> Required work: Going by the text on durable powers of attorney, explain in one to three sentences why it is advisable to get an attorney's advice and assistance even though a lawyer is not always needed to draft the document.
[Opening Reading passage section]
Why Do I Need a Durable Power of Attorney for Financial Management?

 

            There are several very important reasons why everyone needs a Durable Power of Attorney for Financial Management.

           

            The major reason is to protect your financial well being if you become “incapacitated” due to illness or old age.   “Incapacity” is a legal term meaning that someone is “substantially unable” to manage his or her own financial affairs, or is incapable of resisting fraud or undue influence. 

 

            These days, people are living longer than ever before.  Thus, it is increasingly likely that there will come a time in our lives when we cannot manage our own money and property—or when we would just prefer not to.  To prepare for that possibility, we want to have already put into place a reliable and efficient means by which someone we thoroughly trust can step in to act on our behalf. 

 

            Sometimes when an elder becomes incapacitated, various family members – even well-meaning ones—begin to fight over what is in the elderly person’s best interest.  By executing a DPAF while you are fully well, you can name an Agent of your choice and thereby minimize conflicts between family members.

 

            Another major reason why a DPAF is essential is to avoid the potential need for a conservatorship.  A conservatorship is a court-supervised arrangement by which someone is appointed by the local probate court to assume responsibility for your affairs if you are unable to manage.  It is very time consuming and expensive to even set up a conservatorship through the probate court.  Someone on your behalf has to hire an attorney to prepare a petition for appointment and go to court, where there may be a challenge brought by other members of your family.  Beyond the initial phases, a conservatorship requires ongoing court supervision and legal fees.  Every two years, the conservator has to submit to the court an elaborate and detailed accounting of all actions taken on behalf of the conservatee—every check received and every bill paid.  This goes on as long as the conservatorship is in effect, usually until the conservatee dies.

 

 

Do I Need to Pay an Attorney in Order to Execute a Durable Power of Attorney?

 

            It is not always necessary to have a lawyer draft the document, but it is very easy to make mistakes and end up with a document that won’t be treated as valid by financial institutions.  Therefore, it is advisable to seek the advice and assistance of an attorney.  

 

 

What is Required for a Valid Durable Power of Attorney?

 

            California’s Probate Code spells out the minimal requirements for a valid document.  It has to include specific language citing the relevant sections of California’s Probate Code.  It has to state that you are revoking any previously executed power of attorney documents.  It needs to state when the document goes into effect and that it remains in effect even if you subsequently become incapacitated.  It needs to be dated.  It needs to be signed by you in the presence of two witnesses or a Notary Public.  This last point is critical.  Often people find power of attorney forms on the internet, fill them out and sign them on their own, but do not get their signatures witnessed or notarized.  Such documents are then invalid.  This is why it is important to talk to an attorney to make sure you have correctly completed a power of attorney document.

 

 

Do I Need a Durable Power of Attorney if I Have a Will?

 

            Absolutely.  A Will “speaks only upon death.”  It becomes effective only after a person dies, and its sole purpose is to enable an appointed Executor to know how a person wished to have his or her property distributed.
[Closing Reading passage section]
[Opening Records provided section]
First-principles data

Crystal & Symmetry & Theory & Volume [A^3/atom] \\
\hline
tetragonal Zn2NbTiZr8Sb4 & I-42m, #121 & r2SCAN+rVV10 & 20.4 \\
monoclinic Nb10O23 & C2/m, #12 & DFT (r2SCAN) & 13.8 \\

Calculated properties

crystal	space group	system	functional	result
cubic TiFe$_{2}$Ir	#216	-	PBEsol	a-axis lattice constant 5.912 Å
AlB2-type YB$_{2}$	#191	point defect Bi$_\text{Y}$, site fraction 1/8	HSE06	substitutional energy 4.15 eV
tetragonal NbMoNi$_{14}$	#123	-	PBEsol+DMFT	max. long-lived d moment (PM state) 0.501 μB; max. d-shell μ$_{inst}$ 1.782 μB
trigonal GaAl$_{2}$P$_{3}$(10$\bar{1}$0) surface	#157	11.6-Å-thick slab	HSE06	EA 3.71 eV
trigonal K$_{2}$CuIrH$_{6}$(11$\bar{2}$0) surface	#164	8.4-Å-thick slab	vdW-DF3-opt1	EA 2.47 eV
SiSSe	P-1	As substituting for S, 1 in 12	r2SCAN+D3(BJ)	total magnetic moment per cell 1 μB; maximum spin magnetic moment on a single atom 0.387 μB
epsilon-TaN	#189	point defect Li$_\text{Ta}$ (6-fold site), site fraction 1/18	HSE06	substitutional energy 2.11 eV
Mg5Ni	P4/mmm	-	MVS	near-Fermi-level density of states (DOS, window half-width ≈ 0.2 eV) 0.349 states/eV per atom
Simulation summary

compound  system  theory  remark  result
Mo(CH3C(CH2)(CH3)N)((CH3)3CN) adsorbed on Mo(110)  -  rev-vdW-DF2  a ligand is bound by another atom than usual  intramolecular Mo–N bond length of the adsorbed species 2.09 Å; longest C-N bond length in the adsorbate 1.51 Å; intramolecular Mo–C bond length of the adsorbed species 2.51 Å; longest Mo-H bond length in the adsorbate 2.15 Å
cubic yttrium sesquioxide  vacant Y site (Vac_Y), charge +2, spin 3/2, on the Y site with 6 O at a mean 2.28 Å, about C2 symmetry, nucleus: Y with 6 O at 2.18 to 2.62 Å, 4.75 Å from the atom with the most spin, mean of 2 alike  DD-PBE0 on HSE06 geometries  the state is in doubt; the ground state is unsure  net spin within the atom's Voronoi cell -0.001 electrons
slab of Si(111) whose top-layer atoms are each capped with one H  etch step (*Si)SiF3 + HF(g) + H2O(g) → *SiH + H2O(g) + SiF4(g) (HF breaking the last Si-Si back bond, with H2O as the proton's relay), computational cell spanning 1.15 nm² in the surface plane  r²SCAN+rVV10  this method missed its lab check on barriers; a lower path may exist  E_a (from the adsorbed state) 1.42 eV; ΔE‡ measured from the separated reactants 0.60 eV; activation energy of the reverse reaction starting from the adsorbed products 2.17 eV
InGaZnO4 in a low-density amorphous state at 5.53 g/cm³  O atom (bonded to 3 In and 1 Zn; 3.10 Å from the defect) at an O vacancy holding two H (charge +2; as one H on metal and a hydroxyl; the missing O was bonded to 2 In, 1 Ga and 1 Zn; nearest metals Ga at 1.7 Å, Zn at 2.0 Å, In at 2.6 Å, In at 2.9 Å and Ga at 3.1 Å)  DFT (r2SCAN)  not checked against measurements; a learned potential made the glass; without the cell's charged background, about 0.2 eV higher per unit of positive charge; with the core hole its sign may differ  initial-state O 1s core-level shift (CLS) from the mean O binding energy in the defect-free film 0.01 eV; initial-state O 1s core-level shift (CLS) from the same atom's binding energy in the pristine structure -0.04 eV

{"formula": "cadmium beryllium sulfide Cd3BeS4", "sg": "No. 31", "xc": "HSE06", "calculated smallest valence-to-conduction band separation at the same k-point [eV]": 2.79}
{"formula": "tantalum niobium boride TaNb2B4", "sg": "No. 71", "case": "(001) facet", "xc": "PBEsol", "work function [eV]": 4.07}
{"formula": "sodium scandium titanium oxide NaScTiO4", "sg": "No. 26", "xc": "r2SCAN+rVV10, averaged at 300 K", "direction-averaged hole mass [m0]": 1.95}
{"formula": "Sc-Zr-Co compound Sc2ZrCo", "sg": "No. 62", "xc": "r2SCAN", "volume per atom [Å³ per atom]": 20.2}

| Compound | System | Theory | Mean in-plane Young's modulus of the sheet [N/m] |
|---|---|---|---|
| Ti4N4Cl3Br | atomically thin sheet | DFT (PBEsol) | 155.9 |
[Closing Records provided section]
> Exercise output: It is very easy to make mistakes when drafting the document. Such mistakes can leave you with a document that financial institutions won't treat as valid.